This project demonstrates some of the machine learning techniques from Scikit-learn module in Python. We use the dataset from a Kaggle competition: New York City Taxi Fare Prediction, the goal is to build a machine learning model to predict the fare amount for a taxi ride in NYC given pickup and dropoff locations, and the result is evaluated on RMSE of the predictions.
Scikit-learn provides a bunch of handy tools for machine learning, such as feature preprocessing, model selection and pipeline so that it makes more easier to test out different models under the same structure and makes the code more tidier. In this project, we tested a handful of regression models, including linear regression, polynomial regression, random forest regression and SVM regression. We chose the best model based on RMSE from 5-folds cross-validation on the training set, after fine-tuned the hyperparameters for each models with grid search.

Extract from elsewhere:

Simulation summary

We ran LDA on the (110) surface of Rb<sub>2</sub>RhCo<sub>2</sub>S<sub>4</sub> (rubidium rhodium cobalt sulfide) [Fmmm] (film thickness 4.9 Å) (remark: doubtful: it includes the strain energy of another functional's geometry) and found that its surface energy γ is 1.0 J/m².
We ran SevenNet-0+D3(BJ) (machine-learned potential) on a sheet of AlB3N2P2 [Cm] (2 layers) and found that its cleavage energy is 0.7 J/m².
PBE+D3(BJ) run on BiSbSTe2 in R3m, #160 finished: E_form = -0.21 eV per atom
rev-vdW-DF2 run on WNbSe2Te2 in P-6m2, #187, Cr substitutional on W, 1 in 4 (remark: doubtful) finished: average DOS within approximately ±0.4 eV of the Fermi level = 0.498 states/eV per atom, spin polarization near EF = -4.35 %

However, building a model is not the hardest part of the project, it takes more or less just two lines of code that you can come out a basic one, thanks to Scikit-learn. The most interesting part would be to decide what features chosen to fit into the models, explore the data with descriptive statistics and preprocess features to what applicable to the algorithm are very important steps in order to yield good predictions. So in this project you'd see how to use pipeline
module to integrate data preprocessing into part of model building.
What's pipeline?
Pipeline connects a sequential of transformers and a final estimator that allows data to be processed in the right order. For example, in this project we want to fit categorical feature in the model, such as day of week, however, most of machine learning algorithms take only numbers as input so we need to encode categories into binaries before throwing them into the model. And for numerical features we want to normalize or standardize them first before fitting them in the model so that the model can perform better. In this case, we'd create pipelines to run different processes for different types of feature and combine them together, then on top of that, we'd make another pipelines to connect preprocessing steps with an estimator of any machine learning algorithm.
Why should we use pipeline?
Pipeline has two advantages when building a machine model. Firstly, it makes the code more tidier and easier to manage. After the model is finalized and ready to go live, with the help of pipeline, any new coming raw data can be applied with transform()
method of the pipeline to perform a sequence of preprocessing and training. With just one line of code, no need to worry any missing steps. Secondly and most importantly, it provides a perfect join with GridSearchCV
, any preprocessing step can work as the hyperparameter of the model. For example, building a polynomial regression model requires polynomial transformations on the numerical features before fitting them. When we put this step in the pipeline along with regression estimator, we can test different degrees of polynomial in grid search instead of writing complicate for
loops.